The night he was killed, Phillip finished his cooking shift at Chili’s and called his roommate and friend, Jeff, to see if he’d like to accompany him to Mystic Lake. But Jeff admitted that he’d been drinking and shouldn’t drive. So Phillip drove from Bloomington to Plymouth, and, with Phillip as the designated driver, the two headed for Mystic Lake Casino in Prior Lake.

“And the reason he did that is because we taught him that. You drink, and you don’t drive. No big deal,” Cummings says.

As they exited 494 in their pickup truck, “there was a flash of light.” When Jeff regained consciousness, he was covered in glass. His friend was dying, pinned by the steering wheel. “Hang on, buddy, hang on,” he told him. “It’s going to be OK.”

Courtesy of Jon Cummings
Phillip Cummings, his best friend and roommate Jeff,
and the truck they’d been in.

A West St. Paul bar owner — after three hours of drinking with his friends at a country club — was accelerating the wrong way up the exit off 494 in Eden Prairie as Phillip and Jeff were exiting, Cummings says. The bar owner survived the crash, and was sentenced to five years in Stillwater.
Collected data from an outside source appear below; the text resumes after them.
Se -9.832 -6.819 -3.751
Se -5.917 -6.769 -3.807
Se -13.481 -12.359 -3.592
Se -5.594 -12.034 -3.383
K -15.764 -14.616 -2.653
K -11.753 -9.543 -2.632
K -7.88 -4.287 -2.555
Te -10.982 -12.797 -2.045
Te -7.91 -8.083 -1.659
Te -15.676 -7.999 -1.636
Te -3.857 -2.543 -1.531
K -11.844 -6.323 -1.199
K -15.542 -11.456 -1.044
K -7.856 -11.459 -1.045
K -3.877 -6.161 -0.981
Se -5.782 -3.528 -0.055
Se -17.536 -8.869 -0.022
Se -13.683 -8.882 -0.045
Se -9.788 -8.772 0.023
Se -5.949 -8.729 -0.042
Se -14.26 -3.919 -0.011
Se -2.01 -8.848 0.081
Se -17.613 -13.711 0.161
Se -1.851 -3.672 0.259
Se -11.872 -3.647 0.287
Se -9.117 -3.734 0.495
K -15.89 -6.204 1.334
K -11.707 -11.133 1.404
K -4.07 -11.098 1.357
K -7.686 -6.306 1.365
Te -15.645 -13.121 2.072
Te -11.868 -7.469 2.178
Te -3.9 -7.428 2.306
Te -7.622 -2.501 2.311
K -7.777 -9.442 2.812
K -4.001 -4.078 2.792
K -11.651 -4.19 3.246
Se -9.896 -6.943 3.834
Se -9.598 -1.617 3.83
Se -5.834 -6.737 3.954
Se -5.735 -1.434 4.161
K -11.634 -9.471 5.137
K -7.889 -4.443 5.189
Te -7.995 -8.139 6.037
K -7.852 -1.043 6.679

One interstitial Se atom (K20Se21Te10, charge +1, atomic moments summing to 0.6 μB), loosely relaxed in r2SCAN+rVV10:
51
Lattice="0 -10.4219 0 -7.8043 0 7.6966 -11.7065 -5.211 -7.6966" pbc="T T T"
K -11.815 -11.103 -6.401
Te -11.692 -7.426 -5.409
K -11.637 -14.499 -4.948
K -7.812 -9.317 -4.9
Se -13.64 -12.016 -3.832
Se -9.711 -11.968 -3.843
Se -5.819 -12.028 -3.783
Se -9.772 -6.868 -3.78
Se -13.62 -6.83 -3.811
Se -5.699 -6.921 -3.634
K -11.673 -9.559 -2.577
K -7.793 -4.43 -2.576
K -15.71 -14.818 -2.513
K -3.947 -9.593 -2.537
Te -11.668 -13.287 -1.613
Te -3.932 -2.888 -1.569
Te -7.821 -8.114 -1.503
Te -15.616 -7.991 -1.485
K -7.798 -11.491 -1.068
K -15.398 -11.358 -1.116
K -11.655 -6.252 -1.066
K -3.86 -6.245 -0.99
Se -13.609 -13.981 -0.037
Se -17.636 -13.462 -0.041
Se -17.546 -8.758 0.023
Se -13.644 -8.757 0.02
Se -1.932 -8.75 0.021
Se -9.755 -3.596 -0.017
Se -5.841 -3.614 0.015
Se -9.751 -8.829 0.065
Se -5.874 -8.781 0.073
Se -2 -3.532 0.06
Se -17.601 -5.365 0.18
K -11.772 -11.247 1.197
K -7.757 -6.015 1.278
K -3.937 -0.815 1.299
K -14.965 -6.059 1.474
Te -7.828 -2.325 2.222
Te -15.539 -12.696 2.347
Te -11.668 -7.577 2.322
Te -3.916 -7.516 2.343
K -7.792 -9.357 2.76
K -11.678 -4.166 2.766
K -3.933 -4.113 2.804
Se -9.86 -12.027 3.665
Se -9.737 -6.782 3.864
Se -5.813 -6.748 3.935
Se -5.954 -1.609 3.879
K -7.784 -4.305 5.114
Te -8.005 -7.874 5.998
K -8.335 -1.037 6.337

Jeff also survived, but with a crippling dose of survivor’s guilt. “That’s an ugly, ugly thing to deal with,” Cummings says. “Doesn’t make any difference how many times we tell him, ‘Jeff, there is no way, shape or form you are in any way responsible for this. You guys did exactly what you were taught to do, and you should have been acknowledged for it.’”
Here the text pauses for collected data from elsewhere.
Relaxed structures from a DFT study of an O vacancy near the interface of amorphous Al2O3 on amorphous InGaZnO4

They can include metastable forms and reference structures, such as a clean host or a free molecule. Learned potentials proposed many of the starting structures, and made any amorphous part.

A reaction's end (Al52Ga20H2In20O157Zn20), relaxed in r2SCAN:
271
Lattice="11 0 0 0 11 0 0 0 25.6374" pbc="T T T"
O 7.603 9.504 0.244
O 0.304 9.917 0.232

The word “closure,” Cummings says, is code for “‘Shut up, we’re tired of hearing about it.’ There’s no closure for us. We never, ever forget Phillip. We never stop loving him, and we never, ever forgot the way he died.”

‘Happens all the time’

Cummings still grinds his teeth when he recalls the moment the bar owner’s defense attorney suggested that Phillip was at fault “because he was sober and should have gotten out of the way.”

There are other injustices that gnaw at him: How outraged people become when a sex offender kills, but how quickly the victims of alcohol-related crashes are forgotten. What little time it takes for defense attorneys to blame the victim. How elected officials and the culture at large seem to accept the toll as par for the course. How “we always call it an ‘accident.’ “

But overall, he says, in the many years of bringing his story to the people, he has grown less angry and more amazed by the humanity of all who are touched by these tragedies — offenders and victims alike.

At the end of his talk, Cumming puts up a photo of his granddaughter. If there’s one message he’d like to drive home on this Saturday, and every other time he faces a group of first-time offenders or young drivers-in-the-making, it’s this:

Take a second, think of that special person in your life who really means something to you. And then picture them. I’m telling you, in the blink of an eye, a flash of light, they’re gone. And lives change forever. And dead is dead and you cannot fix it, and “sorry” don’t work.

Everybody’s sorry. I sit in these courtrooms and see it over and over again: “Oh, your honor, I’m so sorry, I made this huge mistake.” Bullshit, there’s no mistake here. … I could stand up here for hours talking about the people I know who never thought it could happen to them, but it did. And it didn’t have to.

As the first-timers leave, they shake Cummings’ hand. Some of them offer a hug. And some of them say, “I’m so sorry for your loss.”